Riemannian geometry based peridynamics computational homogenization method for cellular metamaterials

A novel Riemannian geometry-based two-scale computational homogenization technique is developed in peridynamics (PD) framework for cellular metamaterials. The idea here is to envision two infinitesimally close material points in reference configuration of a macroscopic body which are finite distance apart in microstructure. Due to the presence of holes or defects in the microstructure, the shortest path between these two points is not a straight line, but a geodesic curve. This clearly shows that the infinitesimal distance between these two points in the macrostructure cannot be calculated using Euclidean geometry.
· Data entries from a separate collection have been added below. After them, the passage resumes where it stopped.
Calculated properties

compound	symmetry	system	lab value	theory	remark	result
(001) Mo₂Fe surface	Fmmm	slab thickness = 6.4 Å	-	DFT-PBE	-	mean nearest-neighbour distance 2.586 angstrom; slab thickness between the outermost nuclei 4.107 angstrom; minimum distance between any two atoms 2.586 angstrom
dhcp Ag	-	V_Ag[0] defect (site 2 of 2), 36 atoms per supercell, pure elements as reference	-	EAM (force field)	-	E_f 0.97 eV
orthorhombic PdS2	Pbca	sheet, 3 layers	-	DFT (LDA)	-	electron affinity χ 4.89 eV
(101) MoNi surface	P4/mmm	slab thickness = 12.8 Å	-	DFT-PBEsol	-	calculated E_g 0.00 eV
Nb8CN5	C222	-	-	DFT (LDA)	-	density 8.430 g cm⁻³; mean nearest-neighbour distance 2.139 angstrom; a 6.159 angstrom; cell parameter along the b axis 8.591 angstrom; c 6.144 angstrom; mean separation ⟨d⟩ between nitrogen and its 6 closest neighbors 2.169 angstrom
Fe₄Ni	-	(001) thin film, t ≈ 7 Å, outermost Fe atoms replaced with W	-	DFT-PBE	-	workfunction 4.87 eV
Al₂SeS	P6̄m2	-	-	PBE+D3(BJ)	-	a 3.636 angstrom; c 15.99 angstrom
δ-WN	P-6m2	neutral W vacancy, 36-atom cell, W-rich	-	SevenNet-0 (machine-learned potential)	-	E_f -0.61 eV
Mg₂CdZnS₄	I4̄2m	Mn_Zn defect, 1-in-4 doping, with +1.2% equibiaxial strain parallel to (001)	-	DFT (LDA)	doubtful: it includes the strain energy of another functional's geometry	ΔE_sub 1.02 eV
YAgSi	P-62m	(10-10) surface, 6.0 Å film	-	DFT-PBE	-	workfunction 2.57 eV
(100) In₂TeS surface	Pmn2₁	slab thickness = 8.4 Å	-	LAK	-	electron affinity χ 4.35 eV
(111) L12 Fe₃Ge surface	-	slab thickness = 4.2 Å	-	DFT (LDA)	-	net spin moment 1.82 μB per atom
CuPt-ordered InAlP2	R3m	(11-20) surface, 8.1 Å film	-	DFT-r2SCAN	-	ionization potential (IP) 5.79 eV
W3Ge2Si4	Fmm2	(010) surface, 20.6 Å film	-	DFT-PBEsol	-	workfunction 4.39 eV
ZrS₂	P3̄m1	two-dimensional crystal, N = 2 layers	ZrS2 (P-3m1): ionisation energy = 6.9 eV (single crystal, (001) face, photoemission threshold)	HSE06@PBE	-	ionization potential (IP) 6.92 eV
(0001) Ti₂O₃ surface	R3̄c	slab thickness = 9.2 Å	Ti2O3 (R-3c): work function = 3.9 eV (single crystal, (10-12) face, UHV cleaved)	DFT (LDA)	-	workfunction 3.45 eV
MgCaO₂	R3̄m	Oᵢ[0] defect, 28 atoms per supercell, pure elements as reference	-	DFT-PBE	doubtful: it includes the strain energy of another functional's geometry	E_f 1.94 eV
(010) Hf₄NbC₃N₂ surface	Imm2	slab thickness = 4.5 Å	-	DFT-r2SCAN	-	workfunction 2.58 eV
HgZn₃S₂Te₂	P1	-	-	MACE-MPA-0+D3(BJ) (machine-learned potential)	-	mean atomic volume 25.1 Å^3/atom
CaGaGeH	P3m1	-	-	LAK	-	calculated E_g 0.85 eV
K	-	(110) thin film, t ≈ 11 Å, outermost K atoms replaced with Cs	-	PBEsol+D3	-	density of states N(E) averaged over approximately E_F ± 0.2 eV 1.145 states/eV per atom
cubic ZrN	-	-	volume = 11.99 Å³/atom (diffraction)	DFT-r2SCAN	-	mean atomic volume 12.1 Å^3/atom
TiSb₂	-	(101) thin film, t ≈ 11 Å, outermost Sb atoms replaced with Al	-	DFT-PBEsol	-	density of states N(E) averaged over approximately E_F ± 0.2 eV 0.581 states/eV per atom
(001) bcc Cr surface	-	slab thickness = 10.0 Å	Cr (Im-3m): mean surface energy = 2.3 J/m² (solid at melting point)	PET-OMat-S (machine-learned potential)	-	surface formation energy 3.45 J/m^2
CoNi₃Si₄	-	(100) thin film, ≈8-Å-thick layer, indices in the ordered crystal's lattice basis	-	RPBE	-	calculated E_g 0.00 eV
(010) Hf₂ZrTi₂N₅ surface	Imm2	slab thickness = 4.4 Å	-	DFT-PBEsol	-	workfunction 2.86 eV
thortveitite-type In₂Ge₂O₇	-	-	band gap = 4.43 eV	DFT-PBEsol	-	calculated smallest valence-to-conduction band gap at the same k-point 1.986 eV
Sn₃S₄Se₂	Cm	two-dimensional crystal, N = 2 layers	-	PBE+D3(BJ)	doubtful	ionization potential (IP) 6.35 eV
Cd5HgS3Te2Se	Pm	-	-	DFT-PBE	-	mean atomic volume 30.0 Å^3/atom
Al	Fm-3m	-	plasma energy = 15.2 eV (from fit of measured dielectric function to free-electron model, optical), product of resistivity and mean free path = 7.6 10⁻¹⁶ Ω m² (single crystal, by Fuchs' model, residual resistivity against thickness)	DFT-PBEsol	-	density of states N(E) averaged over approximately E_F ± 0.4 eV 0.408 states/eV per atom; ħω_p (directional average) 12.45 eV; (ρλ)_avg over directions 5.024 10⁻¹⁶ Ω m²
CrSiTe₃	R3̄	-	ordered moment = 2.86 μB (layered rhombohedral, single crystal, for Cr, 2 K, dc magnetization)	rev-vdW-DF2+U	-	maximum site-projected spin moment 3.548 μ_B
normal spinel Mg₂SnO₄	-	-	-	rigid-ion Morse (force field)	-	bulk modulus B 148 GPa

Proposing the inherent geometry of the macrostructure to be Riemannian with an associated symmetric metric tensor, a search horizon-based procedure is designed to calculate the components of the metric tensor. Borrowing ideas from the graph theory of computer science, we propose a novel approach based on Dijkstra's algorithm to calculate the shortest distance between two particles in a discretized PD domain by considering the PD domain to be an undirected weighted graph. A two-scale PD based computational homogenization method is proposed, and calculation procedure of the effective material properties is outlined. The response of macrostructure for static and dynamic load cases is obtained using the Newton-Raphson and the predictor-corrector methods, respectively. First, the solution of the PD model is validated with analytical solution, finite element analysis result obtained using ANSYS®, and experimental results. The response of macrostructures obtained using the proposed homogenization method in PD framework is validated with finite element method solution. Thereafter, macrostructures with different configurations with and without cracks are analyzed under static and dynamic loading. The effect of different search horizons, which leads to different metric tensor coefficients, is also investigated by comparing the response of macrostructures. Dynamic crack propagation simulations demonstrate the importance of considering Riemannian geometry in macrostructure.